Inspiring Young Readers

posted on 23 Mar 2020

Anna Gain and the same sixty seconds by Guy Bass

I guess most people will be aware of the premise behind the movie, Groundhog Day where the main character, Phil, played by Bill Murray, is condemned to live the same day over and over again until he learns the lessons of basic decency and humanity.

Anna Gain’s time loop is a little shorter in Guy Bass’ new offering published by Barrington Stoke – she has just sixty seconds. It is, however, no less discombobulating and no less hilarious for Anna than it was for Phil. What Anna has to learn to get her out of this predicament is that life is too short to be ruled by an obsessive concern for the strictures of time.

Schoolgirl Anna lives in a family with an ambivalent attitude to time – her dad, a clockmaker, tells her repeatedly that ‘every second counts’ but her younger brother is always late for everything. As far as Anna is concerned, she is convinced that being late risks missing out on something wonderful and so she is determined to always be one step ahead of time.

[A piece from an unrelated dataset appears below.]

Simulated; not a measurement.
{"material": "amorphous Ba₀.₈Y₀.₂O₁.₁ on GaN", "family": "amorphous insulators on GaN and silicon carbide", "design": {"channel": "GaN", "host": "Ba", "guest": "Y", "share": 0.2, "nitrogen": 0}, "what": "one periodic stack of amorphous Ba₀.₈Y₀.₂O₁.₁ and GaN(0001), with two interfaces", "formula": "Ba40Ga120Y10H18N120O64", "method": "Quenched from the melt with the learned potential PET-MAD, and partly relaxed in r²SCAN with the channel's inner planes held. The barriers use this stack's line-up, HSE06 edges for the channel, and dielectric-dependent PBE0 edges for the vibrating glass. The channel is two mirrored halves, whose backs are capped with hydrogen and face each other across a gap.", "check_against_measurements": {"summary": "Barriers for holes were compared with 18 photoemission values from three groups, mostly of simple oxides on GaN. A change of insulator within one group's values was 0.63 eV off, against 1.03 eV for predicting no change, but among the metal oxides alone it was hardly better than predicting no change. Barriers for electrons failed the same check (1.6 eV off, no better than no change), and oxynitrides, the interface's own dipole and the other properties are unchecked.", "properties": {"barrier for holes": {"bar": "missed, with an error in a change of 0.63 eV, where 0.5 was allowed and predicting no change gives 1.03", "least_change_taken_as_resolved": "0.65 eV"}}, "failed": {"barrier for electrons": "an error in a change of 1.63 eV, against a bar of 0.50 and 1.60 for predicting no change"}}, "known_limit": "Against 12 measured cases on GaN and SiC, ten of this method's conduction edges were within about 0.8 eV, as often high as low. MgO's was about 3 eV too low, and that of an oxide of Al and Ti 1.5 eV too high. So a change in the barrier for electrons between insulators was no better than predicting none.", "caveats": ["By our own rule, a cell is partly crystallised if its cations' strongest Bragg peak is over half a perfect crystal's. Glassy ones have 0.15 to 0.4 of it, and some lie between.", "The hybrid's gaps of these glasses can miss those of real films by about 2 eV either way. Silica's is 9.9 eV against a measured 8.9 (Afanas'ev and Stesmans, 2000), and MgO's barriers on GaN are 2.3 eV for holes and 0.1 for electrons, against a measured 1.2 and 2.8 (Supardan and colleagues, 2019)."], "quench_ps": 13.8, "partly_crystallised": false, "strongest_bragg_peak_of_the_cations": 0.367, "barriers_ev": {"electrons": 1.147, "holes": -0.205}, "r2scan_gap_at_one_k_point_ev": 1.282, "largest_force_left_ev_angstrom": 0.146, "structure_from_learned_potential": {"lattice_angstrom": [[9.567, 5.524, 0.0], [-9.567, 5.524, 0.0], [0.0, 0.0, 56.262]], "sites_fractional": [["Ga", 0.0021, 0.5036, 0.4908], ["Ga", 0.1688, 0.834, 0.5011], ["Ga", 0.9985, 0.9991, 0.5003], ["Ga", 0.1616, 0.3278, 0.4996], ["Ga", 0.3318, 0.6615, 0.502], ["Ga", 0.3335, 0.1695, 0.5004], ["Ga", 0.5091, 0.4975, 0.5016], ["Ga", 0.6618, 0.8429, 0.5013], ["Ga", 0.5017, 0.0104, 0.5012], ["Ga", 0.6861, 0.3407, 0.4981], ["Ga", 0.8359, 0.6756, 0.4913], ["Ga", 0.8339, 0.1683, 0.4888], ["N", 0.1709, 0.6686, 0.4873], ["N", 0.3321, 0.0017, 0.4884], ["N", 0.1646, 0.1639, 0.4876], ["N", 0.3374, 0.4957, 0.4894], ["N", 0.4933, 0.8358, 0.4889], ["N", 0.5102, 0.3336, 0.4883], ["N", 0.6663, 0.6737, 0.4885], ["N", 0.8327, 1.0, 0.4868], ["N", 0.6674, 0.1685, 0.4857], ["N", 0.8386, 0.5098, 0.4848], ["N", 0.0059, 0.8381, 0.4867], ["N", 0.0013, 0.3371, 0.4851], ["Ga", 0.1714, 0.6709, 0.4522], ["Ga", 0.3336, 0.001, 0.4536], ["Ga", 0.1671, 0.1661, 0.4531], ["Ga", 0.3344, 0.5, 0.454], ["Ga", 0.4985, 0.834, 0.4539], ["Ga", 0.4998, 0.333, 0.4534], ["Ga", 0.6628, 0.6669, 0.4525], ["Ga", 0.8332, 0.9957, 0.4518], ["Ga", 0.6625, 0.1657, 0.4512], ["Ga", 0.8318, 0.4994, 0.4501], ["Ga", 0.0042, 0.8367, 0.4519], ["Ga", 0.0031, 0.3344, 0.4501], ["N", 0.0, 0.5, 0.4412], ["N", 0.1667, 0.8333, 0.4412], ["N", 0.0, 0.0, 0.4412], ["N", 0.1667, 0.3333, 0.4412], ["N", 0.3333, 0.6667, 0.4412], ["N", 0.3333, 0.1667, 0.4412], ["N", 0.5, 0.5, 0.4412], ["N", 0.6667, 0.8333, 0.4412], ["N", 0.5, 0.0, 0.4412], ["N", 0.6667, 0.3333, 0.4412], ["N", 0.8333, 0.6667, 0.4412], ["N", 0.8333, 0.1667, 0.4412], ["Ga", 0.0, 0.5, 0.4064], ["Ga", 0.1667, 0.8333, 0.4064], ["Ga", 0.0, 0.0, 0.4064], ["Ga", 0.1667, 0.3333, 0.4064], ["Ga", 0.3333, 0.6667, 0.4064], ["Ga", 0.3333, 0.1667, 0.4064], ["Ga", 0.5, 0.5, 0.4064], ["Ga", 0.6667, 0.8333, 0.4064], ["Ga", 0.5, 0.0, 0.4064], ["Ga", 0.6667, 0.3333, 0.4064], ["Ga", 0.8333, 0.6667, 0.4064], ["Ga", 0.8333, 0.1667, 0.4064], ["N", 0.1667, 0.6667, 0.395], ["N", 0.3333, 1.0, 0.395], ["N", 0.1667, 0.1667, 0.395], ["N", 0.3333, 0.5, 0.395], ["N", 0.5, 0.8333, 0.395], ["N", 0.5, 0.3333, 0.395], ["N", 0.6667, 0.6667, 0.395], ["N", 0.8333, 1.0, 0.395], ["N", 0.6667, 0.1667, 0.395], ["N", 0.8333, 0.5, 0.395], ["N", 0.0, 0.8333, 0.395], ["N", 1.0, 0.3333, 0.395], ["Ga", 0.1667, 0.6667, 0.3602], ["Ga", 0.3333, 1.0, 0.3602], ["Ga", 0.1667, 0.1667, 0.3602], ["Ga", 0.3333, 0.5, 0.3602], ["Ga", 0.5, 0.8333, 0.3602], ["Ga", 0.5, 0.3333, 0.3602], ["Ga", 0.6667, 0.6667, 0.3602], ["Ga", 0.8333, 1.0, 0.3602], ["Ga", 0.6667, 0.1667, 0.3602], ["Ga", 0.8333, 0.5, 0.3602], ["Ga", 0.0, 0.8333, 0.3602], ["Ga", 1.0, 0.3333, 0.3602], ["N", 0.0, 0.5, 0.3488], ["N", 0.1667, 0.8333, 0.3488], ["N", 0.0, 0.0, 0.3488], ["N", 0.1667, 0.3333, 0.3488], ["N", 0.3333, 0.6667, 0.3488], ["N", 0.3333, 0.1667, 0.3488], ["N", 0.5, 0.5, 0.3488], ["N", 0.6667, 0.8333, 0.3488], ["N", 0.5, 0.0, 0.3488], ["N", 0.6667, 0.3333, 0.3488], ["N", 0.8333, 0.6667, 0.3488], ["N", 0.8333, 0.1667, 0.3488], ["Ga", 0.0, 0.5, 0.314], ["Ga", 0.1667, 0.8333, 0.314], ["Ga", 0.0, 0.0, 0.314], ["Ga", 0.1667, 0.3333, 0.314], ["Ga", 0.3333, 0.6667, 0.314], ["Ga", 0.3333, 0.1667, 0.314], ["Ga", 0.5, 0.5, 0.314], ["Ga", 0.6667, 0.8333, 0.314], ["Ga", 0.5, 0.0, 0.314], ["Ga", 0.6667, 0.3333, 0.314], ["Ga", 0.8333, 0.6667, 0.314], ["Ga", 0.8333, 0.1667, 0.314], ["N", 0.1667, 0.6667, 0.3027], ["N", 0.3333, 1.0, 0.3027], ["N", 0.1667, 0.1667, 0.3027], ["N", 0.3333, 0.5, 0.3027], ["N", 0.5, 0.8333, 0.3027], ["N", 0.5, 0.3333, 0.3027], ["N", 0.6667, 0.6667, 0.3027], ["N", 0.8333, 1.0, 0.3027], ["N", 0.6667, 0.1667, 0.3027], ["N", 0.8333, 0.5, 0.3027], ["N", 0.0, 0.8333, 0.3027], ["N", 1.0, 0.3333, 0.3027], ["H", 0.3333, 1.0, 0.2845], ["H", 0.1667, 0.1667, 0.2845], ["H", 0.3333, 0.5, 0.2845], ["H", 0.5, 0.8333, 0.2845], ["H", 0.6667, 0.6667, 0.2845], ["H", 0.6667, 0.1667, 0.2845], ["H", 0.8333, 0.5, 0.2845], ["H", 0.0, 0.8333, 0.2845], ["H", 1.0, 0.3333, 0.2845], ["Ga", 0.0002, 0.5041, 0.0092], ["Ga", 0.1505, 0.8179, 0.0008], ["Ga", 0.9833, 0.9925, 0.0021], ["Ga", 0.1724, 0.3322, 0.9973], ["Ga", 0.335, 0.6675, 0.9984], ["Ga", 0.32, 0.1509, 0.9985], ["Ga", 0.5087, 0.5125, 0.9992], ["Ga", 0.6928, 0.8388, 0.0005], ["Ga", 0.5042, 0.9956, 0.9976], ["Ga", 0.6622, 0.3362, 0.9979], ["Ga", 0.8573, 0.6746, 0.0021], ["Ga", 0.8341, 0.177, 0.0], ["N", 0.1721, 0.6673, 0.0133], ["N", 0.3299, 0.9867, 0.0096], ["N", 0.1586, 0.1616, 0.0105], ["N", 0.3349, 0.501, 0.0104], ["N", 0.5118, 0.8308, 0.0092], ["N", 0.4913, 0.3303, 0.0092], ["N", 0.6822, 0.6683, 0.0118], ["N", 0.833, 0.0146, 0.0137], ["N", 0.6626, 0.1698, 0.0105], ["N", 0.8284, 0.4961, 0.0128], ["N", 0.0053, 0.8445, 0.0144], ["N", 0.0071, 0.3383, 0.0114], ["Ga", 0.1707, 0.6696, 0.0477], ["Ga", 0.3337, 0.9987, 0.0452], ["Ga", 0.1661, 0.1664, 0.0456], ["Ga", 0.3331, 0.4999, 0.0453], ["Ga", 0.502, 0.8335, 0.045], ["Ga", 0.4984, 0.3329, 0.0449], ["Ga", 0.6677, 0.6666, 0.0463], ["Ga", 0.833, 0.0016, 0.0473], ["Ga", 0.6657, 0.1669, 0.0454], ["Ga", 0.8292, 0.4987, 0.0476], ["Ga", 0.0009, 0.8351, 0.0479], ["Ga", 0.0013, 0.3305, 0.0467], ["N", 0.0, 0.5, 0.0575], ["N", 0.1667, 0.8333, 0.0575], ["N", 0.0, 0.0, 0.0575], ["N", 0.1667, 0.3333, 0.0575], ["N", 0.3333, 0.6667, 0.0575], ["N", 0.3333, 0.1667, 0.0575], ["N", 0.5, 0.5, 0.0575], ["N", 0.6667, 0.8333, 0.0575], ["N", 0.5, 0.0, 0.0575], ["N", 0.6667, 0.3333, 0.0575], ["N", 0.8333, 0.6667, 0.0575], ["N", 0.8333, 0.1667, 0.0575], ["Ga", 0.0, 0.5, 0.0923], ["Ga", 0.1667, 0.8333, 0.0923], ["Ga", 0.0, 0.0, 0.0923], ["Ga", 0.1667, 0.3333, 0.0923], ["Ga", 0.3333, 0.6667, 0.0923], ["Ga", 0.3333, 0.1667, 0.0923], ["Ga", 0.5, 0.5, 0.0923], ["Ga", 0.6667, 0.8333, 0.0923], ["Ga", 0.5, 0.0, 0.0923], ["Ga", 0.6667, 0.3333, 0.0923], ["Ga", 0.8333, 0.6667, 0.0923], ["Ga", 0.8333, 0.1667, 0.0923], ["N", 0.1667, 0.6667, 0.1037], ["N", 0.3333, 1.0, 0.1037], ["N", 0.1667, 0.1667, 0.1037], ["N", 0.3333, 0.5, 0.1037], ["N", 0.5, 0.8333, 0.1037], ["N", 0.5, 0.3333, 0.1037], ["N", 0.6667, 0.6667, 0.1037], ["N", 0.8333, 1.0, 0.1037], ["N", 0.6667, 0.1667, 0.1037], ["N", 0.8333, 0.5, 0.1037], ["N", 0.0, 0.8333, 0.1037], ["N", 1.0, 0.3333, 0.1037], ["Ga", 0.1667, 0.6667, 0.1385], ["Ga", 0.3333, 1.0, 0.1385], ["Ga", 0.1667, 0.1667, 0.1385], ["Ga", 0.3333, 0.5, 0.1385], ["Ga", 0.5, 0.8333, 0.1385], ["Ga", 0.5, 0.3333, 0.1385], ["Ga", 0.6667, 0.6667, 0.1385], ["Ga", 0.8333, 1.0, 0.1385], ["Ga", 0.6667, 0.1667, 0.1385], ["Ga", 0.8333, 0.5, 0.1385], ["Ga", 0.0, 0.8333, 0.1385], ["Ga", 1.0, 0.3333, 0.1385], ["N", 0.0, 0.5, 0.1499], ["N", 0.1667, 0.8333, 0.1499], ["N", 0.0, 0.0, 0.1499], ["N", 0.1667, 0.3333, 0.1499], ["N", 0.3333, 0.6667, 0.1499], ["N", 0.3333, 0.1667, 0.1499], ["N", 0.5, 0.5, 0.1499], ["N", 0.6667, 0.8333, 0.1499], ["N", 0.5, 0.0, 0.1499], ["N", 0.6667, 0.3333, 0.1499], ["N", 0.8333, 0.6667, 0.1499], ["N", 0.8333, 0.1667, 0.1499], ["Ga", 0.0, 0.5, 0.1846], ["Ga", 0.1667, 0.8333, 0.1846], ["Ga", 0.0, 0.0, 0.1846], ["Ga", 0.1667, 0.3333, 0.1846], ["Ga", 0.3333, 0.6667, 0.1846], ["Ga", 0.3333, 0.1667, 0.1846], ["Ga", 0.5, 0.5, 0.1846], ["Ga", 0.6667, 0.8333, 0.1846], ["Ga", 0.5, 0.0, 0.1846], ["Ga", 0.6667, 0.3333, 0.1846], ["Ga", 0.8333, 0.6667, 0.1846], ["Ga", 0.8333, 0.1667, 0.1846], ["N", 0.1667, 0.6667, 0.196], ["N", 0.3333, 1.0, 0.196], ["N", 0.1667, 0.1667, 0.196], ["N", 0.3333, 0.5, 0.196], ["N", 0.5, 0.8333, 0.196], ["N", 0.5, 0.3333, 0.196], ["N", 0.6667, 0.6667, 0.196], ["N", 0.8333, 1.0, 0.196], ["N", 0.6667, 0.1667, 0.196], ["N", 0.8333, 0.5, 0.196], ["N", 0.0, 0.8333, 0.196], ["N", 1.0, 0.3333, 0.196], ["H", 0.3333, 1.0, 0.2142], ["H", 0.1667, 0.1667, 0.2142], ["H", 0.3333, 0.5, 0.2142], ["H", 0.5, 0.8333, 0.2142], ["H", 0.6667, 0.6667, 0.2142], ["H", 0.6667, 0.1667, 0.2142], ["H", 0.8333, 0.5, 0.2142], ["H", 0.0, 0.8333, 0.2142], ["H", 1.0, 0.3333, 0.2142], ["O", 0.1878, 0.8427, 0.7205], ["Ba", 0.925, 0.3157, 0.885], ["Ba", 0.0247, 0.5664, 0.5537], ["Y", 0.6731, 0.1851, 0.9453], ["Ba", 0.8075, 0.371, 0.6056], ["Y", 0.3386, 0.2093, 0.7914], ["O", 0.5378, 0.5693, 0.968], ["O", 0.9556, 0.768, 0.6726], ["O", 0.2441, 0.8522, 0.593], ["O", 0.9631, 0.6231, 0.8663], ["Y", 0.055, 0.2218, 0.6003], ["O", 0.6848, 0.4291, 0.6411], ["O", 0.8061, 0.4091, 0.7609], ["O", 0.5524, 0.3499, 0.8065], ["O", 0.5238, 0.9981, 0.9648], ["O", 0.5636, 0.7343, 0.5869], ["Ba", 0.4619, 0.6469, 0.8788], ["O", 0.6764, 0.0471, 0.7434], ["Ba", 0.6333, 0.4058, 0.8926], ["O", 0.7497, 0.7958, 0.6322], ["Ba", 0.4319, 0.85, 0.5581], ["O", 0.8721, 0.367, 0.6853], ["O", 0.5894, 0.5187, 0.8566], ["Ba", 0.2899, 0.9345, 0.9409], ["Ba", 0.3901, 0.0967, 0.6086], ["Y", 0.8473, 0.5351, 0.6677], ["O", 0.9526, 0.9573, 0.5312], ["Ba", 0.4709, 0.9149, 0.7138], ["Ba", 0.803, 0.9346, 0.7644], ["O", 0.0045, 0.6981, 0.9778], ["O", 0.2501, 0.2377, 0.5901], ["Ba", 0.6495, 0.5102, 0.7672], ["O", 0.8933, 0.7351, 0.7665], ["O", 0.3987, 0.5189, 0.6432], ["Ba", 0.0131, 0.7655, 0.6167], ["O", 0.9305, 0.4956, 0.9186], ["Ba", 0.9892, 0.0115, 0.6583], ["O", 0.7042, 0.2646, 0.8675], ["Ba", 0.8439, 0.7961, 0.8766], ["O", 0.1592, 0.2287, 0.6872], ["Ba", 0.5245, 0.7572, 0.9443], ["O", 0.5829, 0.2927, 0.5821], ["O", 0.99, 0.0239, 0.7352], ["Ba", 0.1783, 0.6176, 0.8355], ["Ba", 0.5652, 0.5213, 0.6116], ["O", 0.894, 0.8981, 0.8348], ["Ba", 0.6624, 0.0941, 0.6598], ["O", 0.584, 0.9993, 0.6174], ["Ba", 0.4163, 0.3379, 0.9467], ["Y", 0.7152, 0.9144, 0.6067], ["O", 0.2794, 0.1104, 0.967], ["Ba", 0.8565, 0.1303, 0.5462], ["O", 0.7688, 0.9777, 0.6849], ["O", 0.0174, 0.8239, 0.9153], ["O", 0.953, 0.2006, 0.6343], ["O", 0.2987, 0.7536, 0.9022], ["Ba", 0.3896, 0.289, 0.6665], ["Y", 0.0716, 0.6833, 0.8989], ["O", 0.0586, 0.3778, 0.8477], ["O", 0.0167, 0.6541, 0.8079], ["Ba", 0.9243, 0.1699, 0.7117],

All well and good until one morning as she gets ready to catch the bus to school, it all goes wrong and – catastrophe upon catastrophe - things conspire to make her miss her ride. Anna is traumatised by this temporal twist of fate and it launches her into a time loop where she’s forced to live the same minute from front door to bus stop over and over again – and every time she does, something else conspires to prevent her getting on the bus and she’s dragged around the same loop again.

So what’s the lesson Anna has to learn?

“ ‘Every second counts’, she said. At last she understood what her dad meant. Time wasn’t something Anna had to stay ahead of…time was a gift. Every moment was precious because – hopefully – it would never come again.”

Don’t get the wrong idea though – it’s not a heavy message. There is lots of knock about fun to be had here as the central character’s punning name probably tells you  and the range of misfortunes that come along to keep Anna trapped in her minute of time are chaotic and hilarious.

You’ll certainly also like the illustrations by Steve May that are generously lavish full page drawings reproduced in grey and black tones.